I’ve been working on a linear regression problem where we don’t measure the covariate of interest (x_{true}) directly:
y \sim Normal(a+b*x_{true},\sigma_1)
Instead we measure a proxy variable (x_{obs}) and have calibration data available to fit another regression between the proxy variable and the covariate of interest:
x_{true} \sim Normal(c+d*x_{obs},\sigma_2).

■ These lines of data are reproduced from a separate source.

First-principles data

transition-state theory on HSE06-D3(BJ)//r²SCAN+rVV10 gives the reaction O-H* + Hf(NEtMe)4 → O-Hf(NEtMe)3* + HNEtMe (Hf(NEtMe)4 = tetrakis(ethylmethylamido)hafnium) at a full inhibitor layer of acetylacetone (enol) (bound by Hacac + OH* → C5H7O2* + H2O; 3.3 per nm²), less one molecule per cell, on amorphous HfO2 with 6.7 OH per nm² (1.19 nm² cell, gas at 10 Pa) (remark: not checked against measurements; crowded by its periodic images; one patch of a glass that a learned potential made; with estimated vibrations) an Arrhenius activation energy at 250 °C, relative to the adsorbed state of 1.82 eV and a log10 of the first-order rate constant for reaction of the adsorbed species, in s⁻¹, at 250 °C of -9.6.
RPBE at r²SCAN's lattice gives the C–Cu complex (C_Si–Cuᵢ) in low quartz (silicon dioxide) (charge state +1, C2 symmetry) (remark: the structure may be metastable in r2SCAN) a mean C–O distance (defect C to 2 O neighbours) of 1.368 Å.
r²SCAN+rVV10 gives the etch step *Al + *OH + HF(g) + NH3(g) → *Al-F + H2O(g) + NH3(g) (HF turning OH into H2O, with NH3 as the proton's relay) on (0001) surface of AlN with 3/4 of the first-layer aluminum atoms bonded to OH and 1/4 to H₂O (1.00 nm² slab model) (remark: other bonds change too; the polar slab has an unscreened field; the surface is metastable, as it has a lower form) a ZPE correction to the reaction energy (separated reactants → separated products) of 0.00 eV.
rev-vdW-DF2 predicts that CCC* dissociation into C2* and C* on the Si-terminated IrSi(011) surface (lattice parameters b < a < c) (remark: not checked against measurements) has a reaction energy for separately adsorbed reactants and products of 0.92 eV.
GGA-PBEsol predicts that Pca2₁ Hf₀.₅Zr₀.₅O₂ with 6.25% Ge on the cation sites ((001) film with εxx = εyy = -2% in the film plane, one quasirandom Hf₁₅Zr₁₅Ge₂O₆₄ supercell, monodomain, index 1 for the long axis, index 3 for the polarization direction relative to fluorite) (remark: not checked against measurements) has an effective piezoelectric coefficient d33,f of a clamped film along the film normal of -2.64 pm/V.
a collision-limit estimate on ωB97M-V//PBE0-D3(BJ) with Lindemann falloff gives the gas-phase reaction CH2CHCCH → CH2CCCH + H (remark: not checked against measurements) a log10 of an upper bound on the rate constant in s⁻¹ at 300 °C, in 100 Pa of N₂ of -21.0.
r²SCAN gives an O atom (bonded to 1 In, 1 Ga and 1 Zn; 2.95 Å from the defect) at an O vacancy holding one H (charge +1; as H on metal; the missing O was bonded to 1 In, 1 Ga and 2 Zn; nearest metals Ga at 1.9 Å, Zn at 2.3 Å, Zn at 2.4 Å, In at 2.5 Å and Zn at 3.2 Å) in amorphous InGaZnO4 (remark: not checked against measurements; a learned potential made the glass; without the cell's charged background, about 0.2 eV higher per unit of positive charge; with the core hole its sign may differ) an initial-state chemical shift of the O 1s binding energy from its mean in the defect-free film of 0.06 eV and an O 1s binding energy shift in the initial-state approximation, relative to the same atom without the defect of 0.07 eV.
harmonic transition-state theory on RPBE//rev-vdW-DF2 gives the reaction Al(C2H5)3* → Al(C2H5)2* + C2H5* on Al/Ni-terminated NiAl(110) precovered with 3.2 C2H5 per nm² (0.94 nm² cell) (remark: the saddle has no imaginary mode on a rigid slab; may be too fast, as any rise to the separated fragments isn't counted) a log10 of the reactive uptake coefficient at 300 °C, excluding site blocking by the layer of -20.0.
r²SCAN predicts that interstitial H at the metastable form of the coincidence interface of Al-terminated θ-CuAl2(001) with Ta-terminated WC-type TaN(0001) (solute coverage 1 atom per 1.08 nm², 3:15 coincidence cell, 15° rotation, TaN strained 0.1% and -3.7%) (remark: not checked against measurements; an idealized interface, with no sites tried inside the TaN; the clean interface may be only metastable; the fracture surfaces are metastable; the host has moments that may be an artifact; the conductor would break within itself first) has a free-surface segregation energy (interstitial, bulk CuAl₂ reference, solute on the CuAl₂ fracture face, negative = binding) of -0.67 eV.
r²SCAN predicts that near-interfacial V_O in an amorphous SiO₂/InGaZnO₄ bilayer, both layers amorphous (0.3 Å into the amorphous SiO2 from interface 1, total charge +1, reaction: H in the O vacancy → the vacancy + H on a nearby anion) (remark: one path at one site in one model; may include a change elsewhere in the stack; only H's modes are counted; not checked against measurements) has a zero-point energy contribution to the forward reaction barrier for hydrogen (¹H) of -0.079 eV, a zero-point vibrational energy (ZPVE) correction to the forward barrier height, deuterium case of -0.056 eV, a zero-point contribution to the barrier of the back reaction with hydrogen of -0.165 eV, a zero-point correction to the reverse barrier with deuterium of -0.117 eV, a ZPE correction to the reaction energy (H) of 0.087 eV and a ΔZPE of reaction for D of 0.061 eV.
ωB97M-V//ωB97X-D3(BJ) gives the gas-phase dissociation ZnCl(OiPr)⁺ → ZnCl + OiPr⁺ (rearranged) (remark: not checked against measurements; unsure, as CCSD(T) disagrees; the ion is at best metastable) a dissociation energy (T = 0 K) of -0.22 eV.
r²SCAN gives a Zn atom (neighbours O at 1.93, 1.95, 2.01 and 2.19 Å; nearest metal Zn at 2.70 Å; 2.62 Å from the defect) at interstitial H (charge 0; as H on metal; nearest metals Zn at 1.8 Å, Zn at 2.0 Å, In at 2.4 Å, Zn at 2.6 Å and In at 3.0 Å) in amorphous In-Ga-Zn oxide (In:Ga:Zn = 1:1:4) (remark: a learned potential made the glass; the structure isn't a minimum in HSE06; the isotropic part lacks core polarization; this form is never the stable one in HSE06) an isotropic HFCC of ⁶⁷Zn of -11.0 MHz, a zinc-67 principal hyperfine parameter A of smallest magnitude of -10.6 MHz, a ⁶⁷Zn hyperfine principal value (intermediate in magnitude) of -11.0 MHz and a principal value of A(⁶⁷Zn) with the largest magnitude of -11.5 MHz.
r²SCAN predicts that an In atom (with a share of the trapped electrons; neighbours O at 2.11, 2.12, 2.17 and 2.19 Å; nearest metal Ga at 2.91 Å; 2.16 Å from the defect) at an O vacancy (charge 0; the missing O was bonded to 2 In and 1 Ga; nearest metals Ga at 1.6 Å, In at 2.2 Å, In at 2.6 Å, Ga at 3.0 Å and In at 3.6 Å) in amorphous indium-gallium oxide (3:1 In:Ga) (remark: a learned potential made the glass) has an excess s-electron population in the atomic sphere over that of the same atom in the absence of the defect of 0.05.
ωB97M-V/C-PCM//B3LYP-D4 predicts that the H₃O⁺-promoted hydrolysis of the Si–N bond of the Si3N4 model cluster Si(OH)₃-NHSiF₃ in water (1 M etchant, 3 more waters treated explicitly, associative channel) (remark: this method missed its lab check; the change with temperature is unreliable; probably too high, as the hydronium must stay beside the bond; ωB97M-V's Si-N barriers are far below those from measured etch rates) has a log10 of the pseudo-first-order Eyring rate constant per bond in s⁻¹ at 80 °C and 1 mol/L etchant of 0.1 and a log10 of the pseudo-first-order Eyring rate constant per bond in s⁻¹ at 160 °C and 1 mol/L etchant of 0.7.
dielectric-dependent range-separated hybrid r²SCAN predicts that Pt vacancy in freestanding monolayer 1T-PtSe₂ (remark: such values missed their lab check) has a charge-state transition level (0/-1) referenced to the VBM of 1.89 eV, a charge-state transition level (0/-1) under the CBM of 0.58 eV and a (0/-1) transition level referenced to vacuum of -4.55 eV.
HISS gives Pb on Ga's site in wurtzite GaN (P63mc) (net spin 0 μB at charge +1 and 1 μB at charge 0) (remark: such barriers missed their lab check, and real ones can be far lower) an Eb (Marcus), electron capture, q = +1 of 0.00 eV, a ΔEb for hole capture, q = 0 (classical, from potential energy curves along the configuration coordinate) of 1.86 eV and a nonradiative hole capture barrier in the Marcus approximation, charge state 0 before capture of 1.81 eV.
DLPNO-CCSD(T)/CBS//B3LYP-D4 plus ωB97M-V/SMD solvation with no outer waters gives the aqueous equilibrium [Al(H2O)6]³⁺ + C6H4O2²⁻ ⇌ [Al(C6H4O2)(H2O)4]⁺ + 2 H2O (ligand, in any protonation state: catecholate) (remark: the same calculation in ωB97M-V/SMD missed its lab check; the method's mean absolute error on like measurements is 9.5 log units) a log K for binding at 25 °C of 41.4.
ωB97M(2)//PBE0-D3(BJ) gives the gas-phase reaction TaF4(NH2) → TaF4 + NH2 (remark: not checked against measurements) a BDE at 298 K of 414.2 kJ mol⁻¹.
LC-ωPBE-D3(BJ)/SMD//B3LYP-D4 predicts that the Ge-O bond-breaking step in wet etching of GeO₂ (modeled by the Ge(OH)F₂-OGe(OH)₃ cluster) by liquid water (in pure water, 3 extra waters treated explicitly, associative pathway other than the most favorable one found) (remark: this method missed its lab check) has a Gibbs free energy of activation ΔG‡ at 25 °C for the greatest climb from the reactants or any previously reached minimum of 35.1 kJ mol⁻¹.
r²SCAN-D4//ωB97X-D3(BJ) predicts that the ionizing electron–molecule collision e + Zn(NCO) → NCO + Zn⁺ + 2e in the gas phase (remark: not checked against measurements) has a thermochemical threshold Eth(0 K) of 11.47 eV.
B2GP-PLYP-D3(BJ)//ωB97X-D3(BJ) predicts that the gas-phase dissociation CF3COOH → CF2C(O)OH + F (parent molecule: trifluoroacetic acid) (remark: not checked against measurements) has a bond strength (BDE, 0 K) of 4.96 eV.
r²SCAN+rVV10 gives Ba/Mo co-substituted Pca2₁ HfO₂ (Ba on 6.25% of cation sites, Mo on 6.25% of cation sites) (no applied stress, one SQS realization with cell contents Hf₂₈Ba₂Mo₂O₆₄) (remark: not checked against measurements; uncertain, as one strain is very soft) a VRH bulk modulus of 166 GPa and a GH of 91 GPa.
r²SCAN+rVV10//rev-vdW-DF2 gives the SiHF_ads → SiH_ads + F_ads step on the Ru/Si-terminated surface of CsCl-type RuSi(110) (remark: not checked against measurements) a reaction energy for separately adsorbed reactants and products of 0.80 eV.
r²SCAN ΔSCF on r²SCAN+rVV10 geometries gives a C atom (bonded to 4 C) of intact adsorbed tBuCOOH on bare Cu(111) (coverage 1.14 per nm²) (remark: not checked against measurements) an initial-state part of the C 1s shift (relative to C bonded to 4 C in gaseous tBuCOOH, after adding the adsorbate-free surface's work function) of 1.04 eV.
r²SCAN predicts that the C–O complex (C_Si–O_N) in beta-trisilicon tetranitride (P6₃/m, #176) (charge +1, Cs symmetry, local vibrational mode: the 3rd highest of 3, in a phonon gap) (remark: may lie within the host's longitudinal optical band) has a mode kinetic energy fraction on N at 1.38 Å from the defect's C of 0.04.
binary-encounter-Bethe (BEB) theory on Hartree-Fock orbitals with an ωB97M-V threshold predicts that gaseous Rh(C4H6) (name: (butadiene)rhodium) (remark: not checked against measurements; Hartree-Fock's electronic state may differ from DFT's) has a total electron-impact ionization cross section Q_ion(50 eV) of 15.3 Å², a total electron-impact ionization cross section Q_ion(70 eV) of 16.1 Å², a total electron-impact ionization cross section Q_ion(100 eV) of 15.7 Å², a total electron-impact ionization cross section Q_ion(200 eV) of 12.5 Å², a total electron-impact ionization cross section Q_ion(500 eV) of 7.44 Å² and a total electron-impact ionization cross section Q_ion(1000 eV) of 4.53 Å².
r²SCAN+rVV10 gives PH3 adsorbed on bare Ni(111) (coverage 1.20 per nm², intact) (remark: at best metastable, as a reacted form is lower in r2SCAN+rVV10) an energy cost of deforming the surface to its adsorbed geometry of 0.11 eV, a deformation energy of the adsorbate of 0.41 eV, an interaction energy between the deformed adsorbate and the deformed surface of -2.16 eV, a nonlocal correlation contribution to the adsorption energy (dispersion) of -0.27 eV, a ΔE_ZPE on adsorption of 0.03 eV and a top harmonic vibrational wavenumber of the adsorbate of 2356 cm^-1.
r²SCAN with semicore states predicts that an O atom (bonded to 2 In and 2 Ga at 1.91 to 2.26 Å) in amorphous mixed oxide of indium, gallium and zinc in the atomic proportions 2:2:1 (melt-quench model no. 3, without defects) (remark: such values missed their lab check; a learned potential made the glass) has a ¹⁷O quadrupolar coupling constant C_Q of -2.41 MHz.
r²SCAN on r²SCAN+rVV10 geometries predicts that a free-standing (100) slab of polar orthorhombic (Pca21) ZrO₂ with 6 cation layers (polar axis along c, 1×2 supercell, clean surfaces, 2 Al substituting for Zr in the second cation layer, 1 O vacancy, both per 51 Å² supercell) (remark: the same calculation in r2SCAN+rVV10 missed its lab check; the doped film is only metastable; includes the doped film's leaving its phase with the dopants in the middle) has a dopant segregation energy referenced to the central layers of the film (negative values favour segregation) of 0.122 eV per Al.
r²SCAN predicts that a Ga atom (with a share of the trapped electrons; neighbours O at 1.88, 1.89 and 1.90 Å; nearest metal Ga at 2.48 Å; 1.66 Å from the defect) at an O vacancy holding one H (charge -1; as H on metal; the missing O was bonded to 1 In and 2 Ga; nearest metals Ga at 1.5 Å, Ga at 1.7 Å, In at 2.7 Å, Zn at 3.1 Å and In at 3.5 Å) in amorphous mixed oxide of indium, gallium and zinc in the atomic proportions 1:3:2 (remark: such values missed their lab check; a learned potential made the glass; metals trap two of the electrons, and in HSE06 such forms are almost never as stable as charge +1) has a ⁷¹Ga C_Q of -19.8 MHz and a quadrupolar asymmetry of 0.28.
HSE predicts that an O vacancy near the SiO₂/Si₃N₄ interface (distance to interface 2 = 0.2 Å, in a-SiO₂, Si coordination number 2) (remark: one site in one model; a metastable level; the defect moves or rebonds away from this site; this method missed its lab check) has an ε(+2/+1) − E_VBM, a-Si₃N₄ of 0.57 eV, an E_CBM(a-Si₃N₄) − ε(+2/+1) of 3.87 eV, an ε(+2/+1) − E_VBM, a-SiO₂ of 2.90 eV and an E_CBM(a-SiO₂) − ε(+2/+1) of 4.57 eV.
PBE0-D3(BJ)/SMD//B3LYP-D4 predicts that the reaction of H₃O⁺(aq) with the SiCN model cluster Si(NH₂)₃-NHSi(CH₃)₃ that hydrolyzes the Si–N bond (1 M etchant, 3 more waters treated explicitly, associative channel) (remark: this method missed its lab check) has a ΔG of the reactant complex vs. separated reactants (25 °C) of -36.7 kJ mol⁻¹, a G(TS1) − G(separated reactants) for Si–O formation at 25 °C of -14.8 kJ mol⁻¹, a Gibbs free energy of the first intermediate (adduct) relative to the separated reactants at 25 °C of -20.2 kJ mol⁻¹, a ΔG of TS2 vs. separated reactants (H transfer, 25 °C) of -7.8 kJ mol⁻¹, a free energy of intermediate 2 (an adduct) with respect to the isolated reactants at 25 °C of -10.5 kJ mol⁻¹ and a ΔG‡ of TS3 (step with 2 H transfers) with respect to the separated reactants at 25 °C of -12.4 kJ mol⁻¹.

For now, assume we will just use the point estiamtes of c,d,\sigma_2
I’ve coded the model as following:
data {
int<lower=0> N;
vector[N] y;
vector[N] x_obs;
real sigma_2;
real c;
real d;
}
parameters {
real a;
real b;
vector[N] x_true;
real<lower=0> sigma_1;
}
model {
a ~ normal(0,5);
b ~ normal(0,5);
sigma ~ cauchy(0,5);
x_true ~ normal(c+d*x_obs,sigma_2);
y ~ normal(a+b*x_true, sigma_1);
}
Would this be the right implementation? And, in general, will models like this lead to a different likelihood formulation than traditional measurement error models that suppose x_{obs} \sim Normal(x_{true},\tau) for known measurement error \tau or is there some equivalence I’m missing?